Nothing should appear in the answer except the lines from the one containing "[DFT-HSE06] Cu2HgSiSSe3 (No." through the end of the records below, written out exactly.
** GIVEN DATA follows **
Simulation summary

- amorphous InGaZnO₄ cooled from the melt at 3 K/ps, O atom (bonded to 1 In, 1 Ga and 1 Zn; 2.95 Å from the defect) at interstitial H (charge -1; as H on metal; nearest metals Zn at 1.6 Å, Zn at 1.8 Å, Ga at 3.0 Å, Zn at 3.4 Å and Zn at 3.4 Å): r2SCAN (remark: such values missed their lab check; a learned potential made the glass; usually not the lowest form at this charge; includes a lasting rearrangement of the glass) ¹⁷O quadrupolar coupling constant C_Q 5.62 MHz, EFG asymmetry parameter η 0.28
Calculated properties

compound & space group & method & result & lab value \\
\hline
orthorhombic LaNbO$_4$ & Pmn2$_1$ & GGA-PBEsol & density 5.360 g/cm³; mean distance to the nearest neighbour 2.019 Å; lattice constant a 3.652 Å; lattice constant b 9.425 Å; lattice constant c 5.324 Å; mean distance from the La site to its 7 nearest neighbours 2.592 Å & LaNbO4 (monoclinic, C2/c): density 5.906 g/cm³ (powder, X-ray density, XRD unit cell) \\
Cs2BaV4O12 & P4/mmm & r²SCAN & density 3.537 g/cm³; mean distance to the nearest neighbour 1.909 Å; lattice constant a 8.107 Å; lattice constant c 5.706 Å; mean distance from the Ba site to its 8 nearest neighbours 2.745 Å & - \\
fluorite-type PtIn$_2$ & - & GGA-PBE & density 10.46 g/cm³; mean distance to the nearest neighbour 2.797 Å; lattice constant a 6.460 Å; mean distance from the In site to its 4 nearest neighbours 2.797 Å & density 10.94 g/cm³ (damiaoite, given as specific gravity), a = 6.35 Å (C1 (fluorite or antifluorite type)) \\
tetragonal Zn$_2$SSe & P-4m2 & GGA-PBEsol & density 4.840 g/cm³; mean distance to the nearest neighbour 2.359 Å; lattice constant a 3.886 Å; lattice constant c 5.493 Å; shortest distance from Zn to another atom 2.338 Å & - \\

[DFT-HSE06] Cu2HgSiSSe3 (No. 8): computed smallest direct gap = 1.096 eV, median energy of the optical transitions = 4.902 eV
[RS-DDH] BaPb2Te2Se (No. 71): computed smallest direct gap = 1.745 eV
[DFT (LDA)] Kr (No. 194), at 1.5 GPa: computed smallest direct gap = 6.989 eV [expt.: Kr (solid, Fm-3m) at ambient pressure: band gap 11.61 eV]
[LDA+U] C5FeO5 (C2/c), at 2 GPa: computed smallest direct gap = 3.531 eV
[GW (G0W0@r2SCAN)] C10H10I2CdN6O2 (No. 2): computed smallest direct gap = 4.271 eV
[M05-2X] C14H24Pb2 (No. 12): computed smallest direct gap = 8.167 eV
[HISS] scheelite-type PbWO4 (No. 88): computed smallest direct gap = 4.917 eV [expt.: optical gap 4.2 eV (room-temperature reflectance maximum)]
[DFT-HSE06] strontium nickel bromide SrNiBr6 (No. 148): computed smallest direct gap = 1.412 eV, shear modulus (Hill average) = 7.75 GPa, Young's modulus (Hill average) = 20.71 GPa, elastic constant C11 = 30.31 GPa, elastic constant C12 = 12.35 GPa, elastic constant C13 = 16.89 GPa
[SCAN0] hexagonal CsNiF3 (No. 194), spins alternating (0001) planes: computed smallest direct gap = 8.339 eV, largest spin moment on one atom = 1.809 μB [expt.: CsNiF3 (P63/mmc): ordered moment 2.26 μB (for Ni, neutron diffraction)]
[DD-r2SCANH] AlSCl (No. 160), -0.8% uniaxial strain along [11-20]: computed smallest direct gap = 6.487 eV, median energy of the optical transitions = 10.68 eV
[DFT-HSE06] Al2SSe2 (No. 71): computed smallest direct gap = 1.821 eV
[MS1] silver copper aluminum sulfide AgCuAl2S4 (No. 121), +1.5% biaxial strain in the (001) plane: computed smallest direct gap = 1.773 eV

Calculated properties

We ran r2SCAN with spin-orbit coupling in second variation on potassium manganese tungsten fluoride (KMnWF₆) (Pmmm, No. 47) and found that its MAE per unit volume K from r2SCAN is 8.44 MJ/m³, its magnetic anisotropy energy (MAE) per magnetic atom calculated with the r²SCAN functional is 3.844 meV and its orbital magnetic moment of the most magnetic atom (r2SCAN) is -0.001 Bohr magnetons.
** End of GIVEN DATA **
- **EXPECTED ANSWER**
[DFT-HSE06] Cu2HgSiSSe3 (No. 8): computed smallest direct gap = 1.096 eV, median energy of the optical transitions = 4.902 eV
[RS-DDH] BaPb2Te2Se (No. 71): computed smallest direct gap = 1.745 eV
[DFT (LDA)] Kr (No. 194), at 1.5 GPa: computed smallest direct gap = 6.989 eV [expt.: Kr (solid, Fm-3m) at ambient pressure: band gap 11.61 eV]
[LDA+U] C5FeO5 (C2/c), at 2 GPa: computed smallest direct gap = 3.531 eV
[GW (G0W0@r2SCAN)] C10H10I2CdN6O2 (No. 2): computed smallest direct gap = 4.271 eV
[M05-2X] C14H24Pb2 (No. 12): computed smallest direct gap = 8.167 eV
[HISS] scheelite-type PbWO4 (No. 88): computed smallest direct gap = 4.917 eV [expt.: optical gap 4.2 eV (room-temperature reflectance maximum)]
[DFT-HSE06] strontium nickel bromide SrNiBr6 (No. 148): computed smallest direct gap = 1.412 eV, shear modulus (Hill average) = 7.75 GPa, Young's modulus (Hill average) = 20.71 GPa, elastic constant C11 = 30.31 GPa, elastic constant C12 = 12.35 GPa, elastic constant C13 = 16.89 GPa
[SCAN0] hexagonal CsNiF3 (No. 194), spins alternating (0001) planes: computed smallest direct gap = 8.339 eV, largest spin moment on one atom = 1.809 μB [expt.: CsNiF3 (P63/mmc): ordered moment 2.26 μB (for Ni, neutron diffraction)]
[DD-r2SCANH] AlSCl (No. 160), -0.8% uniaxial strain along [11-20]: computed smallest direct gap = 6.487 eV, median energy of the optical transitions = 10.68 eV
[DFT-HSE06] Al2SSe2 (No. 71): computed smallest direct gap = 1.821 eV
[MS1] silver copper aluminum sulfide AgCuAl2S4 (No. 121), +1.5% biaxial strain in the (001) plane: computed smallest direct gap = 1.773 eV

Calculated properties

We ran r2SCAN with spin-orbit coupling in second variation on potassium manganese tungsten fluoride (KMnWF₆) (Pmmm, No. 47) and found that its MAE per unit volume K from r2SCAN is 8.44 MJ/m³, its magnetic anisotropy energy (MAE) per magnetic atom calculated with the r²SCAN functional is 3.844 meV and its orbital magnetic moment of the most magnetic atom (r2SCAN) is -0.001 Bohr magnetons.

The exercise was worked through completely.